Previously, Austin was vice chief of staff for the Army and before that, commanding general of U.S. Forces–Iraq during the Obama-Biden administration. He also served as commander of the Multi-National Corps–Iraq, succeeding Gen. Ray Odierno, during the height of the insurgency in 2008.
He currently serves as a paid board member for Raytheon, which is consistently among the world’s top five defense contractors and among the top companies receiving U.S. federal contracts each year. In 2017, its arms sales exceeded $23 billion and its profits $2 billion dollars. In 2019, Raytheon was the fifth biggest government contractor with $15 billion in obligations, according to Bloomberg News. Coincidentally, outgoing Secretary of Defense Mark Esper spent years as Raytheon’s top weapons lobbyist before joining the Trump administration in 2019.
Aside from his corporate baggage, the idea that yet another general would be heading the DoD was not well received in even some establishment national security circles Monday night.
While former General (and drug czar) Barry McCaffrey tweeted that Austin’s pick was “very good news for national security” because he is “a towering figure in Armed Forces. Enormous global experience. Joint Staff and Army staff Pentagon. Very easy to deal with. Loved by the military. Silver Star Valor. West Point. MA Auburn. MBA,” others, like Georgetown University professor Rosa Brooks, who served in the Obama administration, weren’t as sanguine.

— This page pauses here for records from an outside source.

crystal  symmetry  case  functional  remark  result
TaRh₂Al₅  #8  -  DFT (r2SCAN)  -  formation energy -0.5 eV per atom
CdPb₄Se₅  #139  +2% (110) biaxial strain  DD-PBE0  -  computed smallest direct gap 0.961 eV
Hg₂CdSn₂S₅  #160  -  r2SCAN+rVV10  -  density of states within about 0.2 eV of the Fermi energy 0.176 states/eV per atom
Fe₂PdAlC  #123  -  DFT (r2SCAN)  doubtful; without LO-TO splitting  top zone-centre optical mode 692 cm^-1
Ti₂TaV₃C₄  #164  at 8 gigapascals  r2SCAN+rVV10  -  magnetization M 0.2 μ_B/atom
Nb₃ReS₆Se₂  #44  -  r2SCAN+D3(BJ)  -  computed energy band gap 0.0 eV
C₁₂H₁₂N₂Te₂  #2  -  rVV10  -  harmonic average of the effective mass of holes over crystal directions 1.107 m_e
YMnFeGe2  I-4m2  +1.5% biaxial strain in the (001) plane, other dimensions held  PBEsol+DMFT  -  largest long-lived d-shell local moment in the paramagnetic state 2.452 μB; largest instantaneous d-shell magnetic moment 2.898 μB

At the AM05 level, Cr2MoCo5 (Cmmm, #65) shows a near-Fermi-level density of states (DOS, window half-width ≈ 0.2 eV) of 1.224 states/eV per atom.
At the LDA level, Ti2MnIn (P4/mmm, #123) shows a near-Fermi-level density of states (DOS, window half-width ≈ 0.2 eV) of 0.487 states/eV per atom and a Fermi velocity averaged over the Fermi surface of 2.615 10⁵ m/s.
According to r2SCAN+SOC, MgZnLa2Ge2 (Immm) (on the lattice of MgZnLa2Sn2) has a near-Fermi-level density of states (DOS, window half-width ≈ 0.2 eV) of 0.434 states/eV per atom.
At the PBEsol level, Ga3BN2P2 (P3m1, #156) (at p = 9 GPa) shows a near-Fermi-level density of states (DOS, window half-width ≈ 0.2 eV) of 0.185 states/eV per atom.
At the HSE06 level, Y2PbC (P63/mmc, #194) shows a near-Fermi-level density of states (DOS, window half-width ≈ 0.2 eV) of 0.352 states/eV per atom, a shear modulus (VRH average) of 52.09 GPa, a Young's modulus (Voigt–Reuss–Hill average) of 128.3 GPa, an elastic tensor component C11 of 160.1 GPa, an elastic tensor component C12 of 47.12 GPa and an elastic tensor component C13 of 37.56 GPa.
At the r2SCAN level, Ta4IrCu3 (Pmmm, #47) (+2.25% axial strain in the [010] direction) shows a near-Fermi-level density of states (DOS, window half-width ≈ 0.2 eV) of 0.720 states/eV per atom, an elastic strain energy of 1.993 meV per atom and a σ_uniaxial (tensile > 0) of 2.251 GPa.
At the SOGGA11 level, Ta5CN4 (R-3m) (at 3 GPa) shows a near-Fermi-level density of states (DOS, window half-width ≈ 0.2 eV) of 0.351 states/eV per atom.
At the LDA (VWN) level, Nb2MoRu4Ag (P4/mmm, #123) (biaxially strained by -1% in the (001) plane) shows a near-Fermi-level density of states (DOS, window half-width ≈ 0.2 eV) of 0.840 states/eV per atom.
At the PBEsol level, Ni2AgAl5 (Imm2, #44) shows a near-Fermi-level density of states (DOS, window half-width ≈ 0.2 eV) of 0.425 states/eV per atom.
According to HSE06, TiMoPbC (P63mc) has a near-Fermi-level density of states (DOS, window half-width ≈ 0.2 eV) of 0.259 states/eV per atom.
At the r2SCAN level, Mo5Ni4 (I4/mmm, #139) (uniaxially strained by +2% along [110], zero transverse strain) shows a near-Fermi-level density of states (DOS, window half-width ≈ 0.2 eV) of 0.916 states/eV per atom, an elastic strain energy of 5.054 meV per atom and a σ_uniaxial (tensile > 0) of 6.209 GPa.
At the LAK level, Cr2ZnN (P63/mmc) shows a near-Fermi-level density of states (DOS, window half-width ≈ 0.2 eV) of 0.685 states/eV per atom.
At the r2SCAN+D3(BJ) level, Sr4Se3 (R-3m) (on the lattice of Ca4Se3) shows a near-Fermi-level density of states (DOS, window half-width ≈ 0.2 eV) of 0.247 states/eV per atom.
According to WC, HfZr (P-6m2, #187) (biaxially strained by +1% in the (0001) plane) has a near-Fermi-level density of states (DOS, window half-width ≈ 0.2 eV) of 0.973 states/eV per atom and a Fermi velocity averaged over the Fermi surface of 3.043 10⁵ m/s.
According to PBEsol, ZrFeCo4 (F-43m, #216) (biaxially strained by -2.4% in the (001) plane) has a near-Fermi-level density of states (DOS, window half-width ≈ 0.2 eV) of 1.103 states/eV per atom, a DOS spin polarization near E_F of -61.14 %, a largest on-site spin moment of 2.732 μB, a magnetocrystalline anisotropy energy E_MCA (positive favors an easy axis) of 0.053 meV per atom, a uniaxial magnetocrystalline anisotropy constant K_u (positive for easy axis) of 0.706 MJ/m³ and an orbital moment of the most magnetic element of 0.077 μB.
According to PBEsol, Ti5Ga2 (C2/m, #12) has a near-Fermi-level density of states (DOS, window half-width ≈ 0.2 eV) of 0.989 states/eV per atom.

glassy InGaZnO4, O atom (bonded to 2 In and 2 Zn; 3.97 Å from the defect) at interstitial H (charge +1; as a hydroxyl; nearest metals Zn at 2.3 Å, Zn at 2.3 Å, Zn at 2.5 Å, In at 2.6 Å and Ga at 2.9 Å) by LAK on r²SCAN geometries (remark: such values missed their lab check; a learned potential made the glass) -> NQCC C_Q for ¹⁷O 2.86 MHz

Simulation summary

Calculations on a (10-11) slab of YAlSi2 in #164 (6.7 Å thin film) with r²SCAN yield an average distance from each atom to its closest neighbor of 2.543 Å, a separation of the film's two opposite outermost atomic planes of 6.214 Å and a minimum nearest-neighbour distance of 2.306 Å.
Calculations on a (11-20) slab of RbLi2YCl6 in #148 (9.7 Å thin film) with HSE yield an average distance from each atom to its closest neighbor of 2.489 Å, a separation of the film's two opposite outermost atomic planes of 9.248 Å and a minimum nearest-neighbour distance of 2.256 Å.
Calculations on a (10-11) film of LaZn2As2 (about 10 Å thick (on the ordered crystal's own axes), with Mg for the outermost Zn) with GGA-PBEsol yield an average distance from each atom to its closest neighbor of 2.612 Å, a distance between the outermost atomic planes of 8.333 Å and a nearest-neighbour distance from a substitution site to the rest of the slab of 2.517 Å.
Calculations on the (001) surface of SrZnCl4 in I41/a (10.7 Å film) with HSE yield an average distance from each atom to its closest neighbor of 2.405 Å, a separation of the film's two opposite outermost atomic planes of 9.711 Å and a minimum nearest-neighbour distance of 2.277 Å.
With GGA-PBEsol, we obtain for a (001) film of Pt6Ni2Al (about 8 Å thick (on the ordered crystal's own axes), with Pd for the outermost Pt) an average distance from each atom to its closest neighbor of 2.570 Å, a distance between the outermost atomic planes of 6.570 Å and a nearest-neighbour distance from a substitution site to the rest of the slab of 2.587 Å.
With HSE, we obtain for a (1 0 0) slab of Cd2Zn3SSe4 in #5 (18.2 Å thin film) an average distance from each atom to its closest neighbor of 2.432 Å, a separation of the film's two opposite outermost atomic planes of 17.88 Å and a minimum nearest-neighbour distance of 2.285 Å.
With r²SCAN, we obtain for the (10-10) surface of CaCuAs in P-62m (5.8 Å film) an average distance from each atom to its closest neighbor of 2.639 Å, a separation of the film's two opposite outermost atomic planes of 4.988 Å and a minimum nearest-neighbour distance of 2.428 Å.
Calculations on a (0 1 0) slab of La3PtCu in #12 (6.1 Å thin film) with r²SCAN yield an average distance from each atom to its closest neighbor of 2.792 Å, a separation of the film's two opposite outermost atomic planes of 4.256 Å and a minimum nearest-neighbour distance of 2.462 Å.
Simulation summary

compound  symmetry  case  functional  remark  result
monoclinic SrAlSiN₃  Cc  gap: HSE06, wavelength: 589, thickness: 500  r²SCAN with independent particles and HSE06's gap, where absorption reaches 1 per μm  by direct transitions alone, 0.60 eV above the indirect gap  photon energy at which absorption reaches 1 per μm 5.20 eV
LaZnSn  P63/mmc  (11-28) surface  r²SCAN+rVV10  -  surface energy 1.17 J/m²
rhombohedral YCr(BO₃)₂  R3̄  -  HSE06, on the structure from r²SCAN+U  -  electronic permittivity 3.49
CsZnAuSe2  Cmme  temperature: 900, bands: hse06, doping: 19  r²SCAN's bands fitted to HSE06's (with spin-orbit coupling)  -  band gap of the bands used, in HSE06 with spin-orbit coupling, negative for an overlap 2.66 eV
rhombohedral CdAlSbTe  R3m  -  r²SCAN's bands fitted to HSE06's (with spin-orbit coupling)  -  band gap of the bands used, in HSE06 with spin-orbit coupling 1.74 eV
tetragonal YMo₂Al₄  I4/mmm  -  r²SCAN  -  energy of formation -0.42 eV per atom
tetragonal Nb₅GeB₂  I4/mcm  spin-orbit: if heavy  r²SCAN with the coupling to phonons  -  Sommerfeld coefficient γ in r2SCAN, with any correction for spin-orbit coupling 8.51 mJ/(mol K²)
MgPt5P  P4/mmm  -  r²SCAN, at 300 K with vibrations  -  volume at 300 K with vibrations by r2SCAN 15.34 Å³ per atom
triclinic PdV₂O₆  P1̄  temperature: 300  Boltzmann equation in the hybrid HSE06  relaxed again into space group C2/m, with a volume 32% larger than its try's  mean lattice thermal conductivity at 300 K by the Boltzmann equation in HSE06 5.32 W/(m K); lattice thermal conductivity in its worst direction at 300 K by the Boltzmann equation in HSE06 4.52 W/(m K); ratio of the best direction's lattice thermal conductivity to the worst's at 300 K by the Boltzmann equation in HSE06 1.40; mean width of the phonons, as a share of their frequency, in HSE06 at 300 K 2.5 %; share of the lattice thermal conductivity that is tunnelling between modes in HSE06 at 300 K 6.52 %
orthorhombic Ti₃GeC  Cmcm  -  r²SCAN  -  volume 13.8 Å³ per atom
orthorhombic Mg₂Pd₅Al  Pbam  -  r²SCAN  -  energy of formation -0.77 eV per atom
monoclinic BaBS₃  P2₁/c  -  r²SCAN  -  shear modulus 12 GPa; Young's modulus 32 GPa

Computed values

We ran r2SCAN+rVV10 on the reaction SiCl2(g) + Cl* → SiCl3* (insertion in a surface bond) at a surface Si atom on Cl-covered Si(110) (1.25 nm² cell) (remark: not checked against measurements; includes the strain of a crowded layer) and found that its E_ads of the unreacted molecule (negative = bound) is -0.34 eV and its reaction energy from separated reactants to product is -0.96 eV.

We ran RPBE//r2SCAN+rVV10 on the etch step (*O)3SiF + H2O(g) → (*O)2SiF(OH) + *OH (H2O breaking the Si-O back bond) on amorphous SiO2 with 4.1 OH per nm² (at a site where one Si atom starts bonded to F at 1.59, O at 1.60, O at 1.63, O at 1.63 Å, 1.45 nm² cell) (remark: not checked against measurements; one patch of a glass that a learned potential made; one site of one small amorphous model; the reference surface relaxed to a lower form; the surface is metastable, as it has a lower form) and found that its adsorption energy E_ads prior to reaction, with negative values for exothermic adsorption is -0.37 eV, its reaction energy relative to the separated reactants is -0.95 eV and its ΔE_rxn (separated reactants → product, most favourable site found) is -0.89 eV.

“From a civil-military relations perspective, this seems like a terrible idea,” she tweeted (Brooks was a big backer of Flournoy). She pointed to Trump’s other early generals: Gen. John Kelly, selected first to head the Department of Homeland Security, later Trump’s chief of staff; and retired General Mike Flynn, who was Trump’s first national security adviser. Retired Gen. H.R. McMaster took over the national security adviser job later in 2017. “Lots of damage there…putting a recently retired 4 star, no matter how wonderful, into the top civilian DoD position sends the worst possible message.”
Back during Trump’s transition period, the number of generals he was tapping for the cabinet was raising alarms, though at the time many, like Brooks, thought Trump perhaps needed them. In late December 2016, this writer penned a piece about the yawning civilian-military divide and why the American founders wanted the powers of the executive branch, Congress — and military — diluted. The mix of civilian and military control over defense policy was especially important.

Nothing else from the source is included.